What to do:
For the listing underneath, give the count of lines containing the string "held" and nothing further.
◇ ◇ ◇ ◇ ◇ ◇ ◇
Relaxed structures: TiNi4In3

In TiNi4In3, every In atom was replaced by Al, Ga, Cd or Sn. Each began in the structure of TiNi4In3, and the atoms and the lattice relaxed within its symmetry.

TiNi4In3 (I4/mmm), relaxed in BEEF-vdW (VASP):
{"group": "I4/mmm", "cell": {"a": 4.425, "c": 12.499}, "sites": [["In", "2b", 0, 0, 0.5], ["In", "4e", 0, 0, 0.2458], ["Ni", "8g", 0, 0.5, 0.1166], ["Ti", "2a", 0, 0, 0]]}

TiNi4Al3 (I4/mmm), relaxed in PBEsol (VASP):
{"group": "I4/mmm", "cell": {"a": 4.103, "c": 11.471}, "sites": [["Al", "2b", 0, 0, 0.5], ["Al", "4e", 0, 0, 0.2514], ["Ni", "8g", 0, 0.5, 0.1257], ["Ti", "2a", 0, 0, 0]]}

TiNi4Al3 (I4/mmm), relaxed in BEEF-vdW (VASP):
{"group": "I4/mmm", "cell": {"a": 4.158, "c": 11.625}, "sites": [["Al", "2b", 0, 0, 0.5], ["Al", "4e", 0, 0, 0.2515], ["Ni", "8g", 0, 0.5, 0.1261], ["Ti", "2a", 0, 0, 0]]}

TiNi4Ga3 (I4/mmm), relaxed in PBEsol (VASP):
{"group": "I4/mmm", "cell": {"a": 4.109, "c": 11.446}, "sites": [["Ga", "2b", 0, 0, 0.5], ["Ga", "4e", 0, 0, 0.249], ["Ni", "8g", 0, 0.5, 0.1268], ["Ti", "2a", 0, 0, 0]]}

TiNi4Ga3 (I4/mmm), relaxed in BEEF-vdW (VASP):
{"group": "I4/mmm", "cell": {"a": 4.185, "c": 11.643}, "sites": [["Ga", "2b", 0, 0, 0.5], ["Ga", "4e", 0, 0, 0.2487], ["Ni", "8g", 0, 0.5, 0.1264], ["Ti", "2a", 0, 0, 0]]}

TiNi4Cd3 (I4/mmm), relaxed in PBEsol (VASP):
{"group": "I4/mmm", "cell": {"a": 4.044, "c": 13.736}, "sites": [["Cd", "2b", 0, 0, 0.5], ["Cd", "4e", 0, 0, 0.2509], ["Ni", "8g", 0, 0.5, 0.1172], ["Ti", "2a", 0, 0, 0]]}

TiNi4Cd3 (I4/mmm), relaxed in BEEF-vdW (VASP):
{"group": "I4/mmm", "cell": {"a": 4.164, "c": 13.941}, "sites": [["Cd", "2b", 0, 0, 0.5], ["Cd", "4e", 0, 0, 0.2504], ["Ni", "8g", 0, 0.5, 0.1159], ["Ti", "2a", 0, 0, 0]]}

TiNi4Sn3 (I4/mmm), unstable to distortion according to a learned potential, relaxed in PBEsol (VASP):
{"group": "I4/mmm", "cell": {"a": 4.433, "c": 12.038}, "sites": [["Ni", "8g", 0, 0.5, 0.1128], ["Sn", "2b", 0, 0, 0.5], ["Sn", "4e", 0, 0, 0.2396], ["Ti", "2a", 0, 0, 0]]}

TiNi4Sn3 (I4/mmm), unstable to distortion according to a learned potential, relaxed in BEEF-vdW (VASP):
{"group": "I4/mmm", "cell": {"a": 4.515, "c": 12.308}, "sites": [["Ni", "8g", 0, 0.5, 0.112], ["Sn", "2b", 0, 0, 0.5], ["Sn", "4e", 0, 0, 0.2395], ["Ti", "2a", 0, 0, 0]]}

TiNi4Al3 (I4/mmm), held on the lattice of TiNi4In3, relaxed in r2SCAN (VASP):
{"group": "I4/mmm", "cell": {"a": 4.356, "c": 12.326}, "sites": [["Al", "2b", 0, 0, 0.5], ["Al", "4e", 0, 0, 0.2507], ["Ni", "8g", 0, 0.5, 0.1238], ["Ti", "2a", 0, 0, 0]]}

TiNi4Al3 (I4/mmm), held on the lattice of TiNi4In3, relaxed in PBEsol (VASP):
{"group": "I4/mmm", "cell": {"a": 4.333, "c": 12.25}, "sites": [["Al", "2b", 0, 0, 0.5], ["Al", "4e", 0, 0, 0.2499], ["Ni", "8g", 0, 0.5, 0.1233], ["Ti", "2a", 0, 0, 0]]}

TiNi4Al3 (I4/mmm), held on the lattice of TiNi4In3, relaxed in BEEF-vdW (VASP):
{"group": "I4/mmm", "cell": {"a": 4.425, "c": 12.499}, "sites": [["Al", "2b", 0, 0, 0.5], ["Al", "4e", 0, 0, 0.2496], ["Ni", "8g", 0, 0.5, 0.1238], ["Ti", "2a", 0, 0, 0]]}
◇ ◇ ◇ ◇ ◇ ◇ ◇
Solution to this task:
3